KUALA LUMPUR (THE STAR/ASIA NEWS NETWORK) - Malaysian Prime Minister Najib Razak wore the iconic navy blue Barisan Nasional (BN) uniform during the Malaysian Chinese Association's (MCA's) annual general assembly last Sunday (Oct 11).
An MCA central delegate member said he has never seen Datuk Seri Najib Razak wear this shirt - which has BN's dacing imprinted all over - at MCA assemblies.
The blue on the shirt is not only easy on the eyes, but the attire is the most appropriate one at this point in time as calls for MCA to leave Barisan grows louder.
The Barisan chairman probably wanted to use the shirt to send the first signal as he arrived at the MCA headquarters - that BN and MCA are together.
Starting his speech with two Chinese phrases - zhong yong (moderation) and yi ge ma lai xi ya (1Malaysia) - Mr Najib received a big round of applause from the floor.
The Barisan chairman is surely aware of the calls for MCA - the second-largest BN component party - to leave the coalition in the wake of open racist threats and remarks from some Umno leaders and those seemingly linked to Umno.
Topping the list of racially charged episodes was the Sept 16 red-shirt rally which left feelings of fear which turned into anger among the Chinese.
Protesters barged into Kuala Lumpur's Petaling Street, or Chinatown, and demanded that the traders share their earnings with the Malays, including 50 per cent of the stalls there.
That was not all.
Its organiser, Datuk Jamal Md Yunos, who is Sungei Besar Umno chairman, turned up the heat by threatening to hold weekly red-shirt protests in Petaling Street until their demands were met.
And media reports quoting Mr Najib describing the red-shirt rally as a peaceful assembly was most shocking.
However, there were talks subsequently that the Prime Minister had been misled or that he had not been given the full picture on the ground.
The only consolation so far was that Mr Jamal, who threatened another rally or a possibly riot in Petaling Street on Sept 26, was remanded by police on the eve of it and the rally was called off.
Who can fault the Chinese for getting angry with such racial threats? The slow economy and an increasingly weak consuming power had already left many traders struggling to keep afloat.
Their hopes of doing more business on the run up to Mid-Autumn Festival on Sept 27 was dashed by Mr Jamal.
While the ugly episode may be confined to Petaling Street, it certainly sent shock waves across the country, with many Chinese fearing that this was just the beginning.
There were some Chinese folks who actually stocked up on food supplies after Mr Jamal's threat of a possible riot.
It brought back memories of the tragic May 13, 1969 racial riot.
Another incident that was a bitter pill to swallow for the community was Umno's Pasir Salak MP Datuk Seri Tajuddin Abdul Rahman's threat to slap the Chinese for bringing their complaints abroad.
At the general assembly, MCA president Liow Tiong Lai relayed his unease to Mr Najib, saying: "I am concerned, Datuk Seri.

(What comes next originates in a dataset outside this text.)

8 cubic, periodic and stoichiometric cells of 174 atoms, with no surface and no hydrogen of their own. A learned potential cooled each from a melt, at 10 K/ps from 1,900 to 700 K, at no pressure. r²SCAN relaxed the cells to zero pressure, though a cube keeps a shear stress of about 1 GPa, and aged them: it put a vacancy (neutral, and +2) or a proton at each O, or a hydride beside each metal atom, relaxed, undid that and relaxed again, and kept any form that was over 0.04 eV lower with no O–O or metal–metal bond. A wider search can still find lower ones. A sputtered or ALD film isn't made so, and its structure may differ.", "known_errors": "At 34 sites r²SCAN's search was repeated with twice the effort and another seed. Of their 60 forms, 49 kept their energy within 0.05 eV. Seven came out lower, by up to 0.4 eV (about 30% of r²SCAN's gap), and four higher, by up to 0.75. Where a search of the whole cell converged a vacancy, H⁺ or H⁻ at the same site, that was over 0.05 eV lower in 45 of about 520 comparisons, and by up to 0.9. Forms in five compositions were relaxed again in cells eight times as large, in r²SCAN at the lower cutoff and with no new search. Some bare vacancies then gave their electrons to the band, and fell by 0.4 to 1.5 eV (30% of r²SCAN's gap or more), so the small cell can hold forms that a film wouldn't. They were all three neutral ones whose filled level lay within 0.3 eV of the conduction edge, three of 13 from there to 0.7, and seven of eight at +1 within 0.6, but none of 14 deeper forms. With electrons kept at the defect, 39 levels moved by 0.05 eV (root mean square; 4% of that gap), and 81 formation energies by 0.06, but 20 others, in which more than five atoms move over 0.5 Å, by 0.18 (15%). At the same structures, 16 r²SCAN levels differed in VASP by 0.04 eV, and 40 formation energies by 0.07 (root mean squares; 3 and 5% of the gap). From each method's conduction edge, 29 levels lay on average 0.57 eV higher in r²SCAN than in the RPA with G₀W₀'s edge, and 0.40 higher in HSE06 (19 and 14% of G₀W₀'s gap). DD-PBE0's and HISS's differed from the RPA's by 2 and 5% of it (root mean squares), though their gaps are 17% wider. Those tests were made before the hydroxyl was searched at −1. With about twice the starts its energy stayed within 0.05 eV at 17 of 24 sites, fell at six, by up to 0.3 eV (about 25% of r²SCAN's gap), and rose at one, by 0.4. But at 27 of the 101 sites whose sphere held one of the lowest forms of a search of the whole cell, that lay under the site's own, by a median of 0.4 eV and up to 1.2, and in 20 of 147 cells a site's lay under the whole cell's, by up to 0.5. Where both searches were made, each takes a lower one among the other's few fully converged forms, but others may be missed by as much. In cells eight times as large, 20 forms with two electrons trapped beside one H were relaxed again too. Five of the nine whose filled level lay over r²SCAN's conduction edge or within 0.3 eV of it gave them to the band, but none of 11 deeper ones. With their electrons kept, their levels moved by 0.05 eV (root mean square; 3% of r²SCAN's gap). With the hydroxyl, 13 r²SCAN levels differed in VASP by 0.02 eV (2% of the gap), and 11 lay on average 0.57 eV over the RPA's, HSE06's 0.36 over, DD-PBE0's 0.04 under and HISS's 0.06 over (19, 12, 1 and 2% of G₀W₀'s gap). The correction for images puts its whole charge at the H, which by a model of two point charges lowers its level by about 0.02 eV.", "lab_check": "We found no measured thermodynamic level or formation energy of this defect in an amorphous film, so those and their trends with composition are unchecked. r²SCAN and HSE06 make H a shallow donor in crystalline ZnO, In₂O₃ and β-Ga₂O₃, as H or muonium is observed to be, while DD-PBE0 and HISS put its (+1/−1) level 0.3 eV under β-Ga₂O₃'s conduction edge. In dense amorphous InGaZnO₄ each method makes the lowest H⁺ stabler than the lowest H⁻ up to the conduction edge, in all eight cells, and in HSE06 no neutral atom was stable at any of 58 sites, as measured carriers and muons imply. A hydroxyl beside two trapped electrons, which was searched after that check, is stabler than the cell's lowest H⁺ at the edge in one of them in DD-PBE0 and HISS, and in none in r²SCAN or HSE06. With no bar set, H⁻'s filled level there (at the 50 or so sites where it stood out from the valence band) was on average 27% shallower in HSE06 than a measured state that grows with H but may be OH's, and 3 to 6% deeper in HISS and DD-PBE0. Five of hydrogen's harmonic wavenumbers in crystalline ZnO and In₂O₃ were 5.3% from measured ones in r²SCAN (root mean square, with the stretches' anharmonicity taken out), which just misses our bar of 5%. HSE06's gap of amorphous InGaZnO₄ is 21% under measured ones, and DD-PBE0's and HISS's are 8 to 9% over.", "cell": {"atoms": "In12 Ga48 Zn12 O102", "side_Å": 12.87, "film's_density_g/cm³": 5.53}, "site": "cell 4, site 108, an O that was chosen at random, apart from its cell's others", "cell's_gap_eV": {"r²SCAN": 1.89, "HSE06": 3.02, "DD-PBE0": 4.16, "HISS": 3.99, "HSE06, relaxed": 3.07}, "calculated_static_permittivity_in_the_correction": 11.9, "charges": [{"charge": "+1", "starting_structures": "65, of which 17 went to another place or bonding", "hydrogen_is": "a hydroxyl", "hydrogen": [{"nearest_O_Å": 0.983, "next_O_Å": 1.88, "between_those_O_Å": 2.75, "nearest_O's_metals": "Ga at 1.91 Å (4 O), Ga at 1.93 Å (5 O)", "Bader_charge_e": 0.63}], "from_the_chosen_site_Å": 3.03, "film's_change": {"furthest_move": "Ga by 0.78 Å", "move_over_0.5_Å": "1 Ga and 1 O", "bonds_broken": "2 Ga–O", "bonds_made": "1 Ga–O"}, "atoms_within_3.5_Å_xyz": "H 0.00 0.00 0.00; O 0.39 -0.18 0.88; O 0.25 0.85 -1.66; O -2.04 -1.02 0.14; Ga 2.23 -0.59 0.59; Ga -0.87 -1.26 1.87; Ga 1.42 2.21 -0.96; O -0.11 -1.95 -2.08; Zn 1.19 -0.67 -2.53; O 2.71 0.75 -0.62; O 0.59 2.81 0.68; Ga -1.41 1.08 -2.37; O 2.02 -2.22 -0.42; O -2.49 1.69 -1.03; Ga 0.77 2.10 2.38; Ga -3.29 0.28 -0.03; O -0.88 -3.01 1.36; O 2.20 0.84 2.50", "H's_wavenumbers_cm⁻¹": [3413, 1115, 770], "formation_energy_eV": {"r²SCAN": -0.26, "HSE06": -0.01, "DD-PBE0": 0.48, "HISS": 0.43, "HSE06, relaxed": 0.02}, "of_which_the_images'_correction_in_r²SCAN_eV": 0.1, "a_lower_form_one_hop_away": {"hop": "the proton moves to another O", "barrier_in_r²SCAN_eV": 0.37, "formation_energy_eV": {"r²SCAN": -0.46, "HSE06": -0.28, "DD-PBE0": 0.17, "HISS": 0.04, "HSE06, relaxed": -0.25}}, "to_add_for_a_free_energy_eV": {"for its H, against 0.05 bar of H₂": {"100 °C": 0.45, "250 °C": 0.57, "400 °C": 0.7}}}, {"charge": "0", "starting_structures": "2, of which 2 gave electrons to the conduction band", "no_form": "r²SCAN found none here, and the hybrids weren't tried."}, {"charge": "−1", "searched_as": "H⁻ on metal", "starting_structures": "45, of which 6 went to another place or bonding and 8 gave electrons to the conduction band", "hydrogen_is": "H on metal", "hydrogen": [{"nearest_O_Å": 2.339, "its_metals": "Ga at 1.57 Å (4 O)", "Bader_charge_e": -0.41}], "from_the_chosen_site_Å": 2.74, "film's_change": {"furthest_move": "O by 0.56 Å", "move_over_0.5_Å": "1 O", "bonds_made": "1 Ga–O"}, "atoms_within_3.5_Å_xyz": "H 0.00 0.00 0.00; Ga 1.47 0.39 0.37; O -1.11 -1.92 0.73; O 0.56 2.37 0.00; Zn -1.32 2.01 0.43; O 1.84 -1.33 1.26; Ga -1.91 -0.67 1.89; O 2.54 0.15 -1.12; O -0.62 0.39 2.74; Zn -0.59 -1.13 -2.55; O -2.63 0.75 0.92; O -0.31 0.82 -2.77; Ga 0.41 -2.45 1.62; Ga 0.24 2.56 -1.83; O 2.43 1.63 1.53", "H's_wavenumbers_cm⁻¹": [1852, 906, 599], "highest_filled_Kohn–Sham_level_with_over_8%_on_H,_where_near_or_over_the_valence_edge_eV": {"r²SCAN": -1.59, "HSE06": -2.54, "DD-PBE0": -3.64, "HISS": -3.39, "HSE06, relaxed": -2.6}, "formation_energy_eV": {"r²SCAN": 0.89, "HSE06": 0.72, "DD-PBE0": 0.23, "HISS": 0.31, "HSE06, relaxed": 0.68}, "of_which_the_images'_correction_in_r²SCAN_eV": 0.12, "to_add_for_a_free_energy_eV": {"for its H, against 0.05 bar of H₂": {"100 °C": 0.32, "250 °C": 0.44, "400 °C": 0.56}}}, {"charge": "−1", "searched_as": "a hydroxyl beside two trapped electrons", "starting_structures": "87, of which 15 gave electrons to the conduction band, 15 went to another place or bonding and 2 trapped their charge elsewhere in the film", "hydrogen_is": "a hydroxyl", "hydrogen": [{"nearest_O_Å": 0.984, "next_O_Å": 1.55, "between_those_O_Å": 2.54, "nearest_O's_metals": "Ga at 1.92 Å (5 O), Zn at 2.17 Å (5 O), Zn at 2.31 Å (5 O)", "Bader_charge_e": 0.62}], "trapped_electrons": {"of_the_highest_filled_level": "Ga with 3 O has 21% (and gains 0.66 e), In with 3 O has 17% (and gains 0.56 e)", "closest_of_those_metals": "Ga–In at 2.59 Å, against 3.58 in the perfect film"}, "from_the_chosen_site_Å": 2.87, "film's_change": {"furthest_move": "O by 3.72 Å", "move_over_0.5_Å": "2 O, 1 In and 1 Zn", "bonds_broken": "3 In–O, 3 Ga–O and 1 Zn–O", "bonds_made": "2 Ga–O and 3 Zn–O"}, "atoms_within_3.5_Å_xyz": "H 0.00 0.00 0.00; O 0.42 0.74 -0.49; O -0.58 -1.14 0.88; Ga 2.12 1.23 0.25; Zn 0.14 -0.12 -2.47; Ga -1.42 0.18 2.03; Ga 1.02 -1.62 1.67; O -1.50 -1.05 -1.82; Ga -1.36 -2.26 -0.43; O 2.37 -0.43 1.22; Zn -0.67 2.64 0.24; O -2.09 1.54 0.93; O 0.03 1.14 2.67; O 1.27 3.09 -0.12; O 1.47 -1.65 -2.56", "H's_wavenumbers_cm⁻¹": [3243, 1129, 997], "trapped_electrons'_Kohn–Sham_level_eV": {"r²SCAN": -1.15, "HSE06": -1.89, "DD-PBE0": -2.92, "HISS": -2.54, "HSE06, relaxed": -1.93}, "formation_energy_eV": {"r²SCAN": 0.98, "HSE06": 0.63, "DD-PBE0": 0.14, "HISS": 0.25, "HSE06, relaxed": 0.57}, "of_which_the_images'_correction_in_r²SCAN_eV": 0.08, "to_add_for_a_free_energy_eV": {"for its H, against 0.05 bar of H₂": {"100 °C": 0.45, "250 °C": 0.58, "400 °C": 0.71}}, "relaxed_at_+1,_in_r²SCAN_at_the_lower_cutoff": {"over_the_form_given_at_+1_eV": 0.56, "film's_furthest_atom_from_its_first_place_Å": 3.27}}], "level_(+1/−1)_from_the_conduction_edge_eV": {"r²SCAN": 0.58, "HSE06": 0.32, "DD-PBE0": -0.17, "HISS": -0.09, "HSE06, relaxed": 0.28}, "that_level_with_each_form_at_−1_eV": {"searched as H⁻ on metal": {"r²SCAN": 0.58, "HSE06": 0.36, "DD-PBE0": -0.13, "HISS": -0.06, "HSE06, relaxed": 0.33}, "searched as a hydroxyl beside two trapped electrons": {"r²SCAN": 0.62, "HSE06": 0.32, "DD-PBE0": -0.17, "HISS": -0.09, "HSE06, relaxed": 0.28}}, "that_level_with_the_lower_forms_one_hop_away_eV": {"r²SCAN": 0.67, "HSE06": 0.46, "DD-PBE0": -0.02, "HISS": 0.1, "HSE06, relaxed": 0.41}, "stable_charge_at_the_conduction_edge,_before_any_hop": {"r²SCAN": "+1", "HSE06": "+1", "DD-PBE0": "−1", "HISS": "−1", "HSE06, relaxed": "+1"}, "those_methods_agree_on_it": false, "repeats": [{"method": "Exact exchange with RPA correlation in our DFT code, on r²SCAN's orbitals, with a screening cutoff of 200 eV and at the same k-point and structures. The program warns of so coarse a mesh, but in one InGaZnO₄ cell a 2×2×2 one moved a level and two barriers by under 0.01 eV (about 1% of a barrier). The gap and the edge are G₀W₀'s, on r²SCAN, with a 2×2×2 mesh and a screening cutoff of 100 eV, and the images' correction is r²SCAN's.", "cell's_gap_eV": 3.56, "level_(+1/−1)_with_the_first_form_at_−1,_from_the_conduction_edge_eV": -0.14}], "notes": ["In HISS, the other charge is the stable one after that hop.", "In the second form at −1, the film doesn't go back once the defect is undone, but in r²SCAN stays 1.40 eV over where it began."], "note_on_the_runs": "A run of rough relaxations has up to four, with the time of all and the steps of the longest.", "run_times": ["rough r²SCAN relaxations of a search, in our DFT code, 58 runs (174 to 175 atoms): 78 to 4,256 s each on 4 vCPUs (AMD EPYC, Intel Xeon).", "relaxations with a learned potential, and not DFT, 2 runs (175 atoms): 3 to 6 s each on one shared H100.", "r²SCAN relaxation and single point, in our DFT code, 4 runs (174 to 175 atoms): 183 to 281 s each on 8 vCPUs (AMD EPYC, Intel Xeon).", "single points in HSE06, DD-PBE0, HISS, with the search for lower states, in our DFT code, 3 runs (175 atoms): 55 to 67 s each on one H100.", "HSE06 relaxation and single point, in our DFT code, 3 runs (175 atoms): 26 to 34 s each on one H100.", "r²SCAN force constants by finite differences, in our DFT code, 3 runs (175 atoms): 282 to 497 s each on 8 vCPUs (AMD EPYC).", "the molecule H₂ in each method, in our DFT code (2 atoms): 68 s on one H200.", "single point with r²SCAN, then GW, in our DFT code (174 atoms): 40 s on one H100.", "single point with r²SCAN, then the RPA, in our DFT code, 2 runs (175 atoms): 93 to 95 s each on one H100.", "rough r²SCAN relaxations of a search, in our DFT code (174 atoms): 8 s on one H200.", "r²SCAN relaxation and single point, in our DFT code (174 atoms): 13 s on one H200.", "single points in HSE06, DD-PBE0, HISS, with the search for lower states, in our DFT code (174 atoms): 36 s on one H200.", "HSE06 relaxation and single point, in our DFT code (174 atoms): 19 s on one H200.", "single points in r²SCAN, HSE06, DD-PBE0, HISS, with the search for lower states, in our DFT code (174 atoms): 114 s on one H200.", "single points in HSE06, with the search for lower states, in our DFT code (174 atoms): 37 s on one H200."]}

Very, very concerned.
"I am certain the rakyat are anxious, worried and upset about what is going on.
"This is because the sentiments of hatred and extremism that plague our society are growing at an alarming pace. It is not only limited to politics but it is beginning to spread into our everyday lives."
In return, Mr Najib in his opening speech went all out to allay the fears of the Chinese, from assuring everyone that Chinese primary schools were here to stay to expressing his readiness to help small- and medium-sized enterprises.
He also encouraged the MCA to do better in the coming general election and said that it had hurt him to hear the MCA nicknamed "7-Eleven" (a convenience store) after winning only seven parliamentary seats and 11 state seats in the last general election.
He also assured the people that BN rejected in total all forms of extremism and that MCA has a voice in the coalition and has been voicing the concerns of the Chinese community.
The Prime Minister has also likened the on-going racial tensions to the haze. He gave his assurance that it will blow over after a while.
Let's hope that the political haze will clear up soon.